Neighborhood Health Liaison (Flushing)
The Setting
A neighborhood health hub near the Main Street LIRR station in Flushing. Lina is 19. She graduated with a strong background in health sciences and is working as a community navigator while completing prerequisites at night.
The Narrative
By 2030, the city has expanded neighborhood-based care to support its aging population. Lina’s role is to help residents navigate an increasingly digital and fragmented health system. Today, she is meeting with Mrs. Lin, a 78-year-old widow whose city health account has been locked due to a data mismatch between her insurance and her city ID.
Because of the error, Mrs.
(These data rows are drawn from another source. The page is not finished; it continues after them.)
Computed values

Experiment gives Cu2ZnSiTe4 (stannite, I-42m) a density of 5.77 g/cm³ (300 K, X-ray). Experiment gives Cu2ZnSiTe4 (tetragonal, I-42m) a band gap of 1.47 eV. Calculations on kesterite Cu$_2$ZnSiTe$_4$ with r2SCANh yield a computed minimum direct band gap of 1.51 eV and a mass density of 5.72 g/cm3.
Calculations on Bi1 Br3 S2 Sn2 in Cmcm with HSE06 hybrid DFT yield a computed minimum direct band gap of 1.82 eV.
Calculations on FeThI5Br in Cc with r2SCAN+U yield a computed minimum direct band gap of 2.77 eV.
Calculations on B2 Be1 Na2 O5 in C2/c with HSE06 hybrid DFT yield a computed minimum direct band gap of 6.81 eV.
Calculations on H4 Na2 Pd1 in I4/mmm with PBE0 yield a computed minimum direct band gap of 4.19 eV and a mass density of 2.81 g/cm3.
Calculations on Cl6 Cs2 In1 Sb1 in R$\bar{3}$ with HSE06 hybrid DFT yield a computed minimum direct band gap of 1.39 eV.
Calculations on layered hexagonal MgMoN$_2$ with HSE06 hybrid DFT yield a computed minimum direct band gap of 2.38 eV.
When Cu1 O3 Si1 (dehydrated dioptase, R-3) is measured, the band gap is 3.52 eV (powder, 300 K, UV-VIS reflectance). With HSE06 hybrid DFT, we obtain for Cu1 O3 Si1 in Pmma a computed minimum direct band gap of 4.78 eV.
Experimentally, Ge2SeS (alloy, Pnma) has a smallest direct gap of 1.38 eV (polarised absorption and photoreflectance). With HSE06 hybrid DFT, we obtain for Ge2SeS in Pm a computed minimum direct band gap of 1.61 eV.
With HSE06 hybrid DFT, we obtain for I5 Te8 Y7 in Cm a computed minimum direct band gap of 1.39 eV.
With HSE06 hybrid DFT, we obtain for HgCd3Se2I4 in Pm a computed minimum direct band gap of 2.86 eV, a mass density of 4.71 g/cm3 and an energy relative to the most stable decomposition products of 42 meV/atom.
Calculations on BaYCuTe3 in Cmcm with HSE06 hybrid DFT yield a computed minimum direct band gap of 1.52 eV.
With DFT (PBE), we obtain for Hf1 O6 Ta2 V1 in P$\bar{1}$ a computed minimum direct band gap of 0.89 eV.
With HSE06 hybrid DFT, we obtain for Cs2 Pb1 Sn1 in C2/c a computed minimum direct band gap of 1.41 eV.
With r2SCAN+rVV10, we obtain for Cs2 Pd1 Se4 in Cmcm a computed minimum direct band gap of 0.72 eV.
Calculations on Cr2 O5 V1 in P$\bar{1}$ with r2SCAN+U yield a computed minimum direct band gap of 0.80 eV.
Experimentally, Al1 Ca1 Gd1 O4 (I4/mmm) has a band gap of 4.5 eV (single crystal). Calculations on Al1 Ca1 Gd1 O4 in I4mm with HSE06 hybrid DFT yield a computed minimum direct band gap of 4.98 eV.
Calculations on Bi1 Li1 Ra1 in P6$_3$/mmc with HSE06 hybrid DFT yield a computed minimum direct band gap of 0.86 eV.
With HSE06 hybrid DFT, we obtain for Ba1 Li1 Sb1 in F$\bar{4}$3m a computed minimum direct band gap of 2.22 eV.
Calculations on Ba2NdTaO6 in C2/m with HSE06 hybrid DFT (remark: 4f levels left out) yield a computed minimum direct band gap of 5.28 eV.
Calculations on ThOF2 in Pm with HSE06 hybrid DFT yield a computed minimum direct band gap of 7.16 eV.
With HSE06 hybrid DFT, we obtain for Na3 S4 Ta1 in P$\bar{4}$2$_1$c a computed minimum direct band gap of 3.15 eV.
With r2SCAN+D4, we obtain for Br3 O1 P1 in Pnma a computed minimum direct band gap of 3.73 eV.
With r2SCANh, we obtain for Lu3BeSiAsS6 in P63 a computed minimum direct band gap of 2.76 eV, a mass density of 5.68 g/cm3 and an energy relative to the most stable decomposition products of 126 meV/atom.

When Al3PdTi2 [No. 166] is calculated with vdW-DF-cx, the volume is 15.6 Å³/atom. We ran DFT-r2SCAN on wurtsalt ZrZnN2 [No. 156] (-1.5% biaxial strain in the (0001) plane) and found that its volume is 12.0 Å³/atom. When Cr3N [No. 182] is calculated with r²SCAN+rVV10, the volume is 9.9 Å³/atom. We ran HSE06+D3(BJ) on H2InI2Br3 [No. 1] and found that its volume is 30.7 Å³/atom.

First-principles data

| Formula | Symmetry | Method | Result |
|---|---|---|---|
| InGa2AlSb3As | Amm2, No. 38 | HSE06 | electron band mass 0.05 m₀ |
| ScHf2N3 | P-3m1, No. 164 | SOGGA | average DOS within approximately ±0.2 eV of the Fermi level 0.243 states/eV per atom |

Lin has missed multiple cardiology appointments. The shuttle booking system now requires biometric verification, which she does not know how to use. The official process is to submit a ticket and wait forty-eight hours. But as they sit together, Lina notices that Mrs. Lin’s anxiety is escalating and her blood pressure, tracked on a wearable device, is rising.
Lina has forty minutes before her next appointment. She must decide how to navigate multiple agency portals, negotiate with a call center agent using a script, and explain the situation to Mrs. Lin in a way that preserves her dignity and composure, all without formal authority to override the system.
Picture this...
Which Portrait of a Graduate competencies will benefit Lina in this situation?
What experiences already exist in your school that genuinely build those competencies?
What should we expect to see in every school if this work is real and available to all students?